ONE BEECHCRAFT KING AIR 300 AIRCRAFT, Defendant-Appellant,
Martha Elena Valencia Cardenas, Claimant,
Aerotaxi De Valledupar, Ltda, Claimant-Appellant.
Jan. 8, 1997.
Appeal from the United States District Court for the Middle
District of Florida. (No. 92-249-CIV-FTM-21D), George T. Swartz,
Unisted States Magistrate Judge.
Before ANDERSON, DUBINA and BLACK, Circuit Judges.
PER CURIAM:
The issue presented in this appeal is whether the district
court correctly upheld the constitutionality of 19 U.S.C. § 1615 as
applied in this case.1 Appellant contends that 19 U.S.C. § 1615 is
unconstitutional as applied in this case because the forfeiture of
its property based only upon a showing of probable cause denied it
due process of law. It argues that a higher burden of proof is
required because civil forfeitures constitute punishment for
purposes of due process. We disagree.
We agree with the First, Second, Fourth, Seventh, Ninth and
Tenth Circuits, which all have explicitly upheld the
constitutionality of 19 U.S.C. § 1615. United States v. $94,000.00
1
Title 19 U.S.C. § 1615 establishes the burdens of proof for
civil forfeiture proceedings.
in United States Currency, 2 F.3d 778, 783-84 (7th Cir.1993)
("[T]he penalty of civil forfeiture, while sufficiently akin to the
criminal law to invoke ... the strictures of the Eighth Amendment,
does not convert a civil forfeiture proceeding into a criminal
matter insofar as the allocation of the burden of proof is
concerned."); United States v. 228 Acres of Land and Dwelling, 916
F.2d 808, 814 (2d Cir.1990), cert. denied, 498 U.S. 1091, 111 S.Ct.
972, 112 L.Ed.2d 1058 (1991) ("We find nothing unconstitutional in
Congress' allocation of the burdens of proof in forfeiture
cases."); United States v.

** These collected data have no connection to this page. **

Computed values

Compound; Symmetry; Case; lab value; Functional; Remark; net magnetic moment μ [μB/atom]
FeBr2; P4_2/mnm, tetragonal; -; FeBr2 (P-3m1): saturation moment per atom 1.416 μB (in a saturating field, 4.2 K, magnetization above the metamagnetic transition at 3.15 T); PBE+U; not the ground state; 1.3
FeCoB; Ima2, orthorhombic; -; -; GGA-PBE; -; 1.0
VMoSSeTe2; P3m1, trigonal; -; -; LDA; -; 0.1
LuGdIn2; Fm-3m, cubic; -; -; GGA-PBE; -; 1.8
NiWO4; Cmmm, orthorhombic; ferromagnetically ordered; -; r²SCAN; -; 0.3
CoCu; R-3m, rhombohedral; -; -; GGA-PBE; -; 0.8
PbO-type FeTe; -; -; -; rev-vdW-DF2; -; 1.0
MoV3Se8; C2/m; -; -; r²SCAN; -; 0.4
Fe2PdNi; P4/mmm; +3% biaxial strain in the (001) plane, other dimensions held; -; GGA-PBEsol; -; 1.7
L12 Fe3Ga; -; -; -; GGA-PBE; -; 1.7
MnF2; -; sheet; -; r²SCAN; -; 1.7
ScMn2AlAs; I4mm, tetragonal; -; -; r²SCAN; -; 1.0
Ba3FeN3; P6_3/m, hexagonal; (0001) in-plane biaxial strain of -4.5%, no out-of-plane cell relaxation; -; GGA-PBEsol; -; 0.0
TiCo; P4/nmm, tetragonal; -; -; GGA-PBEsol; -; 0.5
RuPtNi6; Pmm2, orthorhombic; -; -; r²SCAN; -; 0.8
MnSnSe3; R3, rhombohedral; ferromagnetically ordered; -; GGA-PBE; -; 0.7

We ran r²SCAN on orthorhombic Re2Ta3GeSi2 (Cmcm) and found that its computed VBM–CBM gap is 0.0 eV.
We ran HSE on KAuI4 (I4/mcm) and found that its computed VBM–CBM gap is 0.9 eV.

Santoro, 866 F.2d 1538, 1544 (4th
Cir.1989) ("Congress may alter the burden of proof in a civil
proceeding as it sees fit, without constitutional implications.");
United States v. $250,000 in United States Currency, 808 F.2d 895,
900 (1st Cir.1987) ("Generally, Congress may alter the traditional
allocation of the burden of proof without infringing on the
litigant's due process rights unless the statute is criminal in
nature"); United States v. One 1970 Pontiac GTO, 529 F.2d 65, 66
(9th Cir.1976) ("[T]he challenged forfeiture statutes are not
criminal enough to prevent Congress from imposing the burden of
proof on the claimant."); Bramble v. Richardson, 498 F.2d 968
(10th Cir.1974) (due process does not require transformation of
civil forfeiture proceedings into criminal actions for procedural
purposes), cert. denied sub nom., Bramble v. Saxbe, 419 U.S. 1069,
95 S.Ct. 656, 42 L.Ed.2d 665 (1974).
Like the foregoing circuits, we view in rem forfeiture as a
civil proceeding. See United States v. Real Property and
Residence, 921 F.2d 1551, 1556-57 (11th Cir.1991). The Supreme
Court's recent decision in United States v. Ursery, --- U.S. ----
116 S.Ct. 2135, 135 L.Ed.2d 549 (1996), supports our view.
Although Ursery did not specifically address Appellant's claim that
19 U.S.C. § 1615's burden of proof violates due process, Ursery
made it clear that the Supreme Court continues to view in rem
forfeiture proceedings as civil actions rather than criminal
punishment. Accordingly, we hold that Congress's decision to
allocate the burden of proof to the claimant in civil forfeiture
proceedings is not unconstitutional. The judgment of the district
court is affirmed.
AFFIRMED.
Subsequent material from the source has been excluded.